I gave her the full details.
‘Any gifts for your friend?’ she asked.
‘Oh yes, this.’ I said rather proudly, pointing to the bottle of duty-free Ardbeg single malt whiskey that I was planning to give to my ex-colleagues. I imagined them to be very pleased upon the receipt of this fine gift.
At this moment, her face changed. Her toneless, bureaucratic, this-is-just-a-job voice grew serious.
‘Under Canadian law, no citizens of Canadians or North America are allowed to receive duty-free gifts of alcohol and tobacco.’
Uh-oh… what have I done…
I was slightly appalled and recovered just in time to say, “Oh, I see.. In that case I’ll have that for myself then.’ I replied, in the most convincing tone I could muster.
‘Are you absolutely certain that this would not be used as a gift and would be consumed by yourself only?’ she said in a stern voice.

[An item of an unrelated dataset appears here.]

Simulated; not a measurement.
{"film": "amorphous SiOₓ with x = 1.75", "guest": "Li", "charge": "+1", "method": "Plane-wave PAW DFT in our DFT code, at Γ, in fixed periodic cells with one added atom of the guest. Many starts were proposed by a learned potential, and r²SCAN found every structure here, with a cutoff of 330 eV, coarse grids and a held total spin. Energies are single points at those structures, with a free spin and the program's search for lower electronic states, in r²SCAN, r²SCAN+rVV10 and PBEsol at 570 eV, and in HSE06 and DD-PBE0 at 510 eV. (The cutoffs are smooth, and the program's warnings quote their upper ends, 10% higher.) Another method may prefer another site, spin or path than r²SCAN's. DD-PBE0 is PBE0 with 1/ε∞ of exact exchange, here 0.43. A full shell with a wide gap was tested for a magnetic state only in r²SCAN. There is no spin–orbit coupling, and no thermal or zero-point term. A cell's highest filled and lowest empty Kohn–Sham levels are given where they lie at the guest, shifted for its images, which can put them outside the gap.", "cells": "The film is modelled by 5 periodic cells, with no surface, which were chosen from 12 for a low energy and a wide gap. Each was built from chosen groups, with no dangling bond, by Wooten, Winer and Weaire's bond switching on our own rough springs, at a chosen 2.2 g/cm³, so its chemistry is assumed, and a deposited film has more defects. The learned potential PET-MAD-S 1.6 then relaxed each, with or without a brief anneal, and kept whichever of 30 or more local disturbances lowered it, and r²SCAN+rVV10 relaxed it to zero stress. This record uses 2 of them.", "check_against_measurements": "This film and charge haven't been checked. In the method's main check, which it missed, singly charged ions' barriers in SiO₂ and As₂Se₃ were about a quarter too low. Six looser comparisons were from 56% too low to 31% too high, and four disputed or doubtful measurements were missed by factors of 2 to 9.", "known_errors": "Cells' barriers scatter by a median 21% of their mean. A missed chain leaves a barrier too high, and a missed site too low. Searched twice as hard from another seed, 11 barriers under 2.8 eV moved by a mean of 7% (37% at worst). Higher ones are usually too high: 11 moved by a mean of 12% (39% at worst), mostly downwards. The RPA, at r²SCAN's structures, differed from 113 full shells' barriers by a mean of 4%, and VASP's r²SCAN from 14 barriers by 1%. In cells four times as large, 9 barriers at charge +1 moved by a mean of 1.4%, and 3 other saddles weren't found again. Real films have rarer and deeper traps, and other defects, than a few small cells do.", "film_alone": {"atoms_in_a_cell": {"Si": 40, "O": 70}, "density_g_per_cm3": 2.28, "r²SCAN_permittivity_at_Γ_as_a_median_of_three_cells": {"static": 4.16, "optical": 2.35}, "gap_at_Γ_eV": {"r²SCAN": 4.88, "r²SCAN+rVV10": 4.83, "PBEsol": 4.38, "HSE06": 5.78, "DD-PBE0": 8.06}}, "definitions": "A cell's barrier is the highest top on the lowest chain of hops found that takes the guest from its lowest site to a site at least 10 Å away, and counts from the lowest site. The search, in r²SCAN, pulled the guest from the low sites in many directions, ran elastic bands between some of them, converged the saddles that mattered, and relaxed to both sides of each. The other methods were run only at the first site and r²SCAN's one or two highest tops, so they can miss their own highest. It's that atom's own barrier, with no field and no other defect. The charge is the whole cell's, and the barrier has no correction for its images. The film's strain energy is that of its atoms as they stand, with the guest taken away, over the untouched film. Its lasting change compares the last site with the first, each emptied and relaxed. Two of the film's atoms count as bonded up to 0.33 Å over their covalent radii's sum, unless both are Si, Ge, B or P and they share two or more N, O or C neighbours. A bond is listed as broken or made only if their distance also changes by over 0.5 Å, and a metal's contacts with metals, Si or Ge aren't listed.", "this_charge's_mean_energy_over_the_stablest_at_mid-gap_eV": {"r²SCAN": 0.0, "HSE06": 0.0}, "mean_barrier_eV": {"r²SCAN": 0.72, "r²SCAN+rVV10": 0.71, "PBEsol": 0.67, "HSE06": 0.7, "DD-PBE0": 0.71}, "methods_spread_percent_of_r²SCAN's": 7, "methods_agree_on_the_cells'_order": true, "rates": {"about": "log₁₀ of the rate a second of such a move, from each method's mean barrier, with an assumed prefactor of 10¹³ a second, no field, and the film and the charge unchanged. An error of 0.2 eV is 1.5 powers of ten at 400 °C.", "100 °C": {"r²SCAN": 3.3, "r²SCAN+rVV10": 3.4, "PBEsol": 4.0, "HSE06": 3.5, "DD-PBE0": 3.4, "r²SCAN's_slowest_and_fastest_cells": [2.3, 4.3]}, "400 °C": {"r²SCAN": 7.6, "r²SCAN+rVV10": 7.7, "PBEsol": 8.0, "HSE06": 7.8, "DD-PBE0": 7.7, "r²SCAN's_slowest_and_fastest_cells": [7.1, 8.2]}}, "by_cell": {"cell 1": {"search": "158 pulls and 17 bands met 42 sites and 17 converged saddles, in 5,873 force calls, of which the last 3,679 gained little or nothing.", "barrier_eV": {"r²SCAN": 0.79, "r²SCAN+rVV10": 0.78, "PBEsol": 0.75, "HSE06": 0.79, "DD-PBE0": 0.78, "RPA on r²SCAN's orbitals, at Γ only, with a screening cutoff of 400 eV": 0.8}, "r²SCAN": {"lowest_site": {"film's_bonds_changed": "none", "neighbours_Å": "O 1.99, O 2.00, O 2.03, O 2.15", "cell's_moment_μB": 0, "film's_strain_energy_eV": 0.5, "atoms_within_3.6_Å_of_the_guest_xyz": "O -1.36 0.98 -1.06; O 1.46 1.37 0.10; O 0.91 -1.37 1.20; O -0.11 -1.87 -1.06; Si 0.64 -2.65 0.18; Si -0.76 1.19 -2.62; Si 2.25 1.39 1.57; O 0.70 1.88 -2.37; Si 1.66 2.39 -1.18; Si 2.15 -0.84 2.15; Si -2.48 1.94 -0.30; O -1.00 1.49 2.65; O -0.60 -0.33 -3.14; Si -0.51 -1.89 -2.68"}, "highest_top": {"distance_from_the_lowest_site_Å": 2.3, "film's_bonds_changed_since_then": "none", "neighbours_Å": "O 1.96, O 2.10, O 2.17, O 2.22, O 2.38", "cell's_moment_μB": 0, "film's_strain_energy_eV": 0.76, "atoms_within_3.6_Å_of_the_guest_xyz": "O 1.65 -0.82 -0.68; O -0.97 -0.56 1.77; O 1.40 0.18 1.65; O -1.21 -0.84 -1.66; O 1.19 1.56 -1.36; Si 2.37 -0.88 0.81; Si 1.77 0.17 -1.99; Si -2.56 -0.13 -1.03; Si 0.24 -0.05 2.78; Si -2.52 -0.26 1.29; O -2.30 1.46 -1.29; O -0.01 3.28 0.22; O 0.83 -0.36 -3.18; Si 0.61 3.08 -1.28; Si -0.69 -0.96 -3.25; O -2.90 1.29 1.62"}, "hops": [{"top_eV": 0.79, "neighbours_at_the_top_Å": "O 1.96, O 2.10, O 2.17, O 2.22, O 2.38", "next_site_eV": 0.09, "neighbours_there_Å": "O 2.06, O 2.18, O 2.26, O 2.32", "guest_moves_Å": 5.4, "film's_largest_move_Å": 0.2}, {"top_eV": 0.73, "neighbours_at_the_top_Å": "O 1.83, O 2.07, O 2.19, Si 2.40", "next_site_eV": 0.22, "neighbours_there_Å": "O 1.97, O 1.97, O 2.06, O 2.12, O 2.44", "guest_moves_Å": 5.3, "film's_largest_move_Å": 0.3, "lesser_sites_passed": 2}, {"top_eV": 0.5, "top_is": "a site with next to no barrier beside it", "neighbours_at_the_top_Å": "O 2.01, O 2.03, O 2.21, O 2.51", "next_site_eV": 0.29, "neighbours_there_Å": "O 2.13, O 2.17, O 2.25, O 2.37", "guest_moves_Å": 5.4, "film's_largest_move_Å": 0.2, "lesser_sites_passed": 2}], "film's_bonds_changed_at_the_end": "none", "lasting_change_in_the_film_eV": 0.0}}, "cell 2": {"search": "80 pulls and 14 bands met 37 sites and 16 converged saddles, in 3,357 force calls, until nothing was left to try.", "barrier_eV": {"r²SCAN": 0.64, "r²SCAN+rVV10": 0.65, "PBEsol": 0.6, "HSE06": 0.62, "DD-PBE0": 0.63}, "r²SCAN": {"lowest_site": {"film's_bonds_changed": "none", "neighbours_Å": "O 1.94, O 2.02, O 2.04, O 2.18", "cell's_moment_μB": 0, "film's_strain_energy_eV": 0.5, "atoms_within_3.6_Å_of_the_guest_xyz": "O 0.30 1.91 0.13; O 0.27 -1.33 -1.49; O 0.08 -1.09 1.72; O -2.02 0.06 0.83; O -1.36 1.48 -1.73; Si -1.58 -1.24 1.74; Si -1.03 2.57 -0.61; Si 1.90 -1.54 -1.80; Si -1.12 -2.04 -2.07; Si 1.47 2.64 1.02; O 1.90 1.54 2.09; Si -2.64 1.47 1.44; O 2.46 -2.28 -0.49; O -1.88 -2.75 -0.83; O -1.91 -0.83 -2.80; O -2.26 2.65 0.40; O 1.79 1.61 -2.57; Si 1.12 -1.76 2.86"}, "highest_top": {"distance_from_the_lowest_site_Å": 1.6, "film's_bonds_changed_since_then": "none", "neighbours_Å": "O 1.83, O 1.88, O 1.97, O 2.54", "cell's_moment_μB": 0, "film's_strain_energy_eV": 0.63, "atoms_within_3.6_Å_of_the_guest_xyz": "O -0.69 0.37 1.65; O -0.36 0.03 -1.85; O 1.70 -0.70 -0.70; Si 1.27 -0.08 -2.16; O 1.41 -1.12 1.79; Si 0.40 -0.27 2.75; Si 2.56 -0.99 0.65; Si -2.36 0.25 1.57; O -2.48 -1.27 -1.02; Si -1.81 -0.60 -2.33; O -2.90 1.49 0.67; O -0.42 3.31 -0.13; Si -2.82 -1.73 0.51"}, "hops": [{"top_eV": 0.64, "neighbours_at_the_top_Å": "O 1.83, O 1.88, O 1.97, O 2.54", "next_site_eV": 0.31, "neighbours_there_Å": "O 2.08, O 2.08, O 2.09, O 2.10", "guest_moves_Å": 4.4, "film's_largest_move_Å": 0.3, "lesser_sites_passed": 1}, {"top_eV": 0.5, "neighbours_at_the_top_Å": "O 1.97, O 1.99", "next_site_eV": 0.19, "neighbours_there_Å": "O 2.04, O 2.09, O 2.12", "guest_moves_Å": 3.2, "film's_largest_move_Å": 0.3}, {"top_eV": 0.31, "neighbours_at_the_top_Å": "O 1.98, O 2.23", "next_site_eV": 0.2, "neighbours_there_Å": "O 1.99, O 2.10, O 2.19, O 2.30", "guest_moves_Å": 2.4, "film's_largest_move_Å": 0.2}, {"top_eV": 0.42, "neighbours_at_the_top_Å": "O 2.02, O 2.09", "next_site_eV": 0.3, "neighbours_there_Å": "O 2.07, O 2.12, O 2.19", "guest_moves_Å": 3.5, "film's_largest_move_Å": 0.3, "lesser_sites_passed": 1}, {"top_eV": 0.42, "neighbours_at_the_top_Å": "O 1.91, O 1.96", "next_site_eV": 0.35, "neighbours_there_Å": "O 1.91, O 1.99, O 2.07", "guest_moves_Å": 2.6, "film's_largest_move_Å": 0.3, "lesser_sites_passed": 1}], "film's_bonds_changed_at_the_end": "none", "lasting_change_in_the_film_eV": 0.0}}}, "run_times": ["further relaxations at one charge, in r²SCAN at the searches' cutoff, in our DFT code, 2 runs (111 atoms): 1,075 to 1,390 s each on 8 vCPUs (Intel Xeon).", "a stretch of the search for hops, in r²SCAN at the searches' cutoff, in our DFT code, 3 runs (111 atoms): 2,865 to 7,467 s each on 16 vCPUs (AMD EPYC, Intel Xeon).", "single points in r²SCAN, with the search for lower states, in our DFT code, 5 runs (110 to 111 atoms): 102 to 358 s each on 8 vCPUs (AMD EPYC, Intel Xeon).", "single points in r²SCAN, then r²SCAN+rVV10, then PBEsol, with the search for lower states, in our DFT code, 6 runs (111 atoms): 89 to 327 s each on 8 vCPUs (AMD EPYC, Intel Xeon).", "single points in HSE06, then DD-PBE0, with the search for lower states, in our DFT code, 6 runs (111 atoms): 14 to 16 s each on one H100.", "relaxations of the film with the guest taken out, in r²SCAN at the searches' cutoff, in our DFT code, 2 runs (110 atoms): 278 to 371 s each on 4 vCPUs (Intel Xeon).", "single point with r²SCAN, then the RPA, in our DFT code, 3 runs (111 atoms): 47 to 50 s each on one H100."]}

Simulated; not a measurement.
{"stack_from_the_bottom_up": "W(110) | 2 atomic planes of Ti(0001) | W(110)", "subject": "The electrical resistance and the adhesion of a thin crystalline layer between two conductors, as at the floor of a via in a chip's wiring.", "series": ["Conductors on both sides of 2 atomic planes of Ti(0001) (what changes is the conductor, and with it the match of the lattices)", "Films of Ti(0001) between two crystals of W(110) (what changes is the film's thickness)"], "method": {"structure": "Plane-wave PAW r²SCAN in our DFT code, at 0 K, with a smooth cutoff centred on 450 eV and no spin–orbit coupling. The slab has 178 atoms and 106 Å², with vacuum beyond it and a dipole correction. Its crystals share one plane lattice, at which each bulk was relaxed along the normal. Each lead's outer planes keep that bulk's spacing, and the upper ones move as one block. The rest was relaxed with 8 k-points in the plane and 0.2 eV of Gaussian smearing, without spin.", "search": "The learned potentials PET-MAD-XS and PET-MAD proposed forms, in 360 relaxations and short anneals. Those varied each crystal's translation and twin, and the number of each lead's atoms at its face (by whole formula units), which come from or go to its bulk. 2 of 2 independent searches ended within 0.01 J/m² of PET-MAD's lowest. r²SCAN relaxed 3 forms, and its lowest is given. The faces, their terminations and orientation, and the repeat were chosen, and not searched. The interfaces were kept sharp, so mixing and reaction weren't tried.", "resistance": "Landauer transmission at zero bias between two semi-infinite perfect crystals, from plane-wave PAW DFT in our DFT code, in r²SCAN, PBEsol and LDA, all on one structure. The junction's potential comes from a slab of 328 atoms, with about 15 Å or more of each crystal, k-points that span 38 Å or more, a Gaussian smearing of 0.1 eV and no search for lower electronic states. Each crystal's potential comes from a bulk run of its own. The plane waves fade out smoothly around 360 eV in r²SCAN, 330 eV in PBEsol and 450 eV in LDA. The conductance per area, G, is averaged over the electrons' energies at 300 K, with the atoms at rest, and is summed over 50 inequivalent k-points in r²SCAN, on a fixed mesh of 12×8. With G₁ and G₂ the perfect crystals' ballistic conductances, the specific resistance is 1/G − (1/G₁ + 1/G₂)/2, a formula that takes the arriving electrons' directions to be randomised. G is both spins' sum, as if they mixed freely in the crystals. 1 fΩ m² is 10⁻¹⁵ Ω m².", "adhesion": "The work of adhesion parts two materials. A bare lead is left with a perfect, pure face, for which any atoms come from or go to its bulk, and a film stays on its other side. The stack has the same layers from both ends, so only its upper side was parted. Each half keeps the stack's plane lattice, and was shaken and relaxed by r²SCAN, with no search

Now I’m not an expert at reading facial expressions, but I think I saw a knowing smile on her face. I could be wrong.
‘Yes, I’m absolutely sure. I’ll have the whole thing,’ I said with conviction, though the image of a small-sized Asian girl gulping down glass after glass of a rather peatish single malt whiskey did seem to be quite amusing, and I couldn’t help but break into a smile.
She let me pass without much ado, and I caught up with my travelling companion G.
Friend G was flabbergasted. ‘You told them you had alcohol as gifts?’
‘Yupp, honesty is the best policy. In all my travels in Asia, no one has ever asked me if I had gifts for friends.’ I explained.
‘Whether a bottle of alcohol should be a gift is a decision you should make after customs,’ he said. He shared the story of a friend who had a similar experience. But unlike me who was fortunate to deal with a magnanimous immigration official, his friend was subscribed to a lengthy bag-checking exercise, which took a really long time.
This incident resonated with me because it’s been a while since I’ve had to look into someone’s eyes and achieve a common understanding without words. I used to do that all the time in India and I’d never imagine having to do so in an English-speaking country like Canada.